Work item
Repeat every line of the data verbatim.

Exercise input
K2Sr2AsP (P-4m2)

This crystal was modelled from KBaP (F-43m) by replacing 50% of the P by As in an ordered pattern, then replacing Ba by Sr.

Method
Structure relaxed by r2SCAN in our DFT code. Also run on that structure: the hybrid HSE06 (our DFT code) and the hybrid HSEsol+SOC (our DFT code). Relaxed separately: PBEsol (our DFT code).

Computing times, on virtual CPUs of a shared AMD EPYC server
Method | k-points | One run
r2SCAN (our DFT code) | 5×5×3 | 28 s on 1 CPU
PBEsol (our DFT code) | 5×5×3 | 19 s on 1 CPU
r2SCAN+D3(BJ) (GPAW) | 5×5×3 | not given
TASK (VASP) | 5×5×3 | not given
HSE06 (our DFT code) | 3×3×2 | 47 s on 1 CPU
HSEsol+SOC (our DFT code) | 3×3×2 | 2.5 min on 2 CPUs
One run is the wall time to compute the 6-atom cell from scratch, at fixed geometry with those k-points, plus any analysis of its bands, orbitals and charges, which differs between methods.

The formation energy's elemental references include orthorhombic P. HSEsol is HSE06's screened hybrid on PBEsol in place of PBE.

Structure
The crystal is tetragonal (P-4m2). Its primitive cell in POSCAR format:
K2Sr2AsP
1.0
-3.7434 0 3.7434
-3.7434 0 -3.7434
0 -7.49 0
As P K Sr
1 1 2 2
Direct
0 0.5 0.25
0.5 0 0.75
0 0 0.9985
0.5 0.5 0.5015
0 0 0.5055
0.5 0.5 0.9945

Properties
Band gap (eV): r2SCAN gives 1.53, HSE06 gives 1.78, PBEsol gives 1.09, HSEsol+SOC gives 1.66
Formation energy (eV/atom): r2SCAN gives −0.885, PBEsol gives −0.694
Volume per atom (Å³): r2SCAN gives 34.99, PBEsol gives 33.94
Mean static permittivity: r2SCAN gives 9.1
Bulk modulus (GPa): PBEsol gives 28
Harmonic-mean electron mass (m_e): r2SCAN gives 0.246, PBEsol gives 0.214
Long-wavelength refractive index: r2SCAN gives 2.27
Shear modulus (GPa): PBEsol gives 14
Debye temperature from elasticity (K): PBEsol gives 224
Highest TO phonon at Γ (cm⁻¹): r2SCAN gives 201, PBEsol gives 196

In r2SCAN the gap is direct; the valence edge is mainly As p and P p. TASK in the program VASP disagrees on the band gap, giving 2.64 eV. The cohesive energies that follow leave out zero-point motion and spin-orbit coupling. Auxiliary-field quantum Monte Carlo (AFQMC, in our DFT code with VASP) gives a cohesive energy of 2.75 ± 0.08 eV/atom at the r2SCAN geometry, while PBEsol gives 2.83, r2SCAN gives 2.81, Hartree-Fock gives 1.54 and the RPA on Hartree-Fock's orbitals gives 2.52.

Stability
At 0 K, r2SCAN finds no imaginary vibration at the zone centre.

The completed task
K2Sr2AsP (P-4m2)

This crystal was modelled from KBaP (F-43m) by replacing 50% of the P by As in an ordered pattern, then replacing Ba by Sr.

Method
Structure relaxed by r2SCAN in our DFT code. Also run on that structure: the hybrid HSE06 (our DFT code) and the hybrid HSEsol+SOC (our DFT code). Relaxed separately: PBEsol (our DFT code).

Computing times, on virtual CPUs of a shared AMD EPYC server
Method | k-points | One run
r2SCAN (our DFT code) | 5×5×3 | 28 s on 1 CPU
PBEsol (our DFT code) | 5×5×3 | 19 s on 1 CPU
r2SCAN+D3(BJ) (GPAW) | 5×5×3 | not given
TASK (VASP) | 5×5×3 | not given
HSE06 (our DFT code) | 3×3×2 | 47 s on 1 CPU
HSEsol+SOC (our DFT code) | 3×3×2 | 2.5 min on 2 CPUs
One run is the wall time to compute the 6-atom cell from scratch, at fixed geometry with those k-points, plus any analysis of its bands, orbitals and charges, which differs between methods.

The formation energy's elemental references include orthorhombic P. HSEsol is HSE06's screened hybrid on PBEsol in place of PBE.

Structure
The crystal is tetragonal (P-4m2). Its primitive cell in POSCAR format:
K2Sr2AsP
1.0
-3.7434 0 3.7434
-3.7434 0 -3.7434
0 -7.49 0
As P K Sr
1 1 2 2
Direct
0 0.5 0.25
0.5 0 0.75
0 0 0.9985
0.5 0.5 0.5015
0 0 0.5055
0.5 0.5 0.9945

Properties
Band gap (eV): r2SCAN gives 1.53, HSE06 gives 1.78, PBEsol gives 1.09, HSEsol+SOC gives 1.66
Formation energy (eV/atom): r2SCAN gives −0.885, PBEsol gives −0.694
Volume per atom (Å³): r2SCAN gives 34.99, PBEsol gives 33.94
Mean static permittivity: r2SCAN gives 9.1
Bulk modulus (GPa): PBEsol gives 28
Harmonic-mean electron mass (m_e): r2SCAN gives 0.246, PBEsol gives 0.214
Long-wavelength refractive index: r2SCAN gives 2.27
Shear modulus (GPa): PBEsol gives 14
Debye temperature from elasticity (K): PBEsol gives 224
Highest TO phonon at Γ (cm⁻¹): r2SCAN gives 201, PBEsol gives 196

In r2SCAN the gap is direct; the valence edge is mainly As p and P p. TASK in the program VASP disagrees on the band gap, giving 2.64 eV. The cohesive energies that follow leave out zero-point motion and spin-orbit coupling. Auxiliary-field quantum Monte Carlo (AFQMC, in our DFT code with VASP) gives a cohesive energy of 2.75 ± 0.08 eV/atom at the r2SCAN geometry, while PBEsol gives 2.83, r2SCAN gives 2.81, Hartree-Fock gives 1.54 and the RPA on Hartree-Fock's orbitals gives 2.52.

Stability
At 0 K, r2SCAN finds no imaginary vibration at the zone centre.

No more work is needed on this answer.